There is a lot to be said for cranking the discomfort, for pushing your edges, and realizing what you are truly capable of. It’s a total confidence booster to finish something you really weren’t sure you could, and feel like a badass. It changes the chemistry of your brain, it enables you to do more, if you choose to, because you know you (probably) can. “If it doesn’t challenge you, it doesn’t change you,” is one popular saying. And there’s truth there. But there’s also a lack there. How often can you really put yourself through the wringer before you hate the process, or get injured? What if instead your sport were just a part of your life. Like commuting to work, which we all did a lot less of, probably. What if your run WAS your commute?
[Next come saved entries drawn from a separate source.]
Computed values

CrMnNa2Te4 (P2/m, No. 10) | r2SCAN+rVV10 | Mn 3d PDOS per atom integrated over occupied states: 5.4 | Mn 3d-band center vs. EF (occupied states): -3.54 eV | Cr 3d PDOS per atom integrated over occupied states: 4.8 | Cr 3d-band center vs. EF (occupied states): -2.37 eV | Te 5s PDOS per atom integrated over occupied states: 1.8 | Te 5s-band center vs. EF (occupied states): -11.10 eV
Ba2PtZn3 (Fmmm, No. 69) | r2SCAN | Ba 5p PDOS per atom integrated over occupied states: 6.0 | Ba 5p-band center vs. EF (occupied states): -13.85 eV | Pt 5d PDOS per atom integrated over occupied states: 9.5 | Pt 5d-band center vs. EF (occupied states): -2.82 eV | Zn 3d PDOS per atom integrated over occupied states: 10 | Zn 3d-band center vs. EF (occupied states): -7.43 eV
CaFeSbO5 (C2/c) | r2SCAN+U | Fe 3d PDOS per atom integrated over occupied states: 5.7 | occupied Fe 3d band center relative to the valence band maximum: -4.98 eV | Sb 5s PDOS per atom integrated over occupied states: 0.6 | occupied Sb 5s band center relative to the valence band maximum: -8.12 eV | Sb 5p PDOS per atom integrated over occupied states: 1.0 | occupied Sb 5p band center relative to the valence band maximum: -4.75 eV
BaPd2Se4Sn (I-42m, No. 121) | r2SCAN+rVV10 | Ba 5p PDOS per atom integrated over occupied states: 6.0 | Ba 5p-band center vs. EF (occupied states): -13.10 eV | Pd 4d PDOS per atom integrated over occupied states: 9.2 | Pd 4d-band center vs. EF (occupied states): -2.34 eV | Sn 5s PDOS per atom integrated over occupied states: 1.4 | Sn 5s-band center vs. EF (occupied states): -8.16 eV
BrCLiO2 (Pmmn, No. 59) | r2SCAN+rVV10 | C 2p PDOS per atom integrated over occupied states: 1.7 | occupied C 2p band center relative to the valence band maximum: -7.07 eV | O 2p PDOS per atom integrated over occupied states: 4.5 | occupied O 2p band center relative to the valence band maximum: -5.64 eV | Br 4p PDOS per atom integrated over occupied states: 5.8 | occupied Br 4p band center relative to the valence band maximum: -0.79 eV
CeNiO8V2 (P-3m1, No. 164) | r2SCAN+U | V 3d PDOS per atom integrated over occupied states: 2.9 | occupied V 3d band center relative to the valence band maximum: -3.11 eV | O 2p PDOS per atom integrated over occupied states: 4.7 | occupied O 2p band center relative to the valence band maximum: -2.32 eV
GeMoO6Zr (P4_2nm, No. 102) | r2SCAN+U | Zr 4d PDOS per atom integrated over occupied states: 1.7 | occupied Zr 4d band center relative to the valence band maximum: -4.51 eV | Ge 4s PDOS per atom integrated over occupied states: 0.6 | occupied Ge 4s band center relative to the valence band maximum: -8.68 eV | Ge 4p PDOS per atom integrated over occupied states: 0.9 | occupied Ge 4p band center relative to the valence band maximum: -5.90 eV
CaMgO6Te2 (C2/c, No. 15) | r2SCAN | Te 5s PDOS per atom integrated over occupied states: 1.3 | occupied Te 5s band center relative to the valence band maximum: -7.86 eV | Te 5p PDOS per atom integrated over occupied states: 1.9 | occupied Te 5p band center relative to the valence band maximum: -4.06 eV | O 2p PDOS per atom integrated over occupied states: 5.1 | occupied O 2p band center relative to the valence band maximum: -2.43 eV
Bi4In5Mg2 (P2/m, No. 10) | r2SCAN+rVV10 | In 5s PDOS per atom integrated over occupied states: 1.5 | In 5s-band center vs. EF (occupied states): -4.44 eV | In 5p PDOS per atom integrated over occupied states: 1.6 | Bi 6s PDOS per atom integrated over occupied states: 1.8 | Bi 6s-band center vs. EF (occupied states): -10.79 eV | Bi 6p PDOS per atom integrated over occupied states: 3.5
AgAsCdO4 (Fdd2, No. 43) | r2SCAN | As 4p PDOS per atom integrated over occupied states: 1.2 | occupied As 4p band center relative to the valence band maximum: -5.57 eV | O 2p PDOS per atom integrated over occupied states: 5.1 | occupied O 2p band center relative to the valence band maximum: -3.54 eV
Ag2La3Pd4 (C2/m, No. 12) | r2SCAN | La 5d PDOS per atom integrated over occupied states: 2.1 | La 5d-band center vs. EF (occupied states): -2.33 eV | La 4f PDOS per atom integrated over occupied states: 0.2 | La 4f-band center vs. EF (occupied states): -2.40 eV | Pd 4d PDOS per atom integrated over occupied states: 9.3 | Pd 4d-band center vs. EF (occupied states): -3.08 eV
Ir3LaPd2 (P6/mmm, No. 191) | r2SCAN | La 5d PDOS per atom integrated over occupied states: 2.1 | La 5d-band center vs. EF (occupied states): -2.89 eV | La 4f PDOS per atom integrated over occupied states: 0.2 | La 4f-band center vs. EF (occupied states): -2.03 eV | Ir 5d PDOS per atom integrated over occupied states: 7.9 | Ir 5d-band center vs. EF (occupied states): -2.79 eV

2020 offered many of us the opportunity to run at times and places we couldn’t before. Like a lunchtime run while working from home. Or changing your commute from a road rage inducing drive, to a stress relieving run commute. If you did, chances are you’re a heck of a lot more fit. You hopefully felt overall less stressed, too. And, maybe, you found a sense of contentment and accomplishment that will hang around instead of immediately being replaced by “what next?”
2021 will very likely get us all back to something that resembles what we had before 2020 struck. Before we all rush off to cram in a training plan for the ACTUAL RACE we get to do, take a few tips from 2020. Appreciate the run. Keep a run journal, and put down the good feels as well as the places you felt like you could have improved. Maybe don’t put down your pace. With luck, we can hold onto the rhythms we found inside the chaos of 2020, and carry those forward into the future, whatever it may bring. It could possibly make us all more resilient, and motivated from within, rather than looking for external motivation.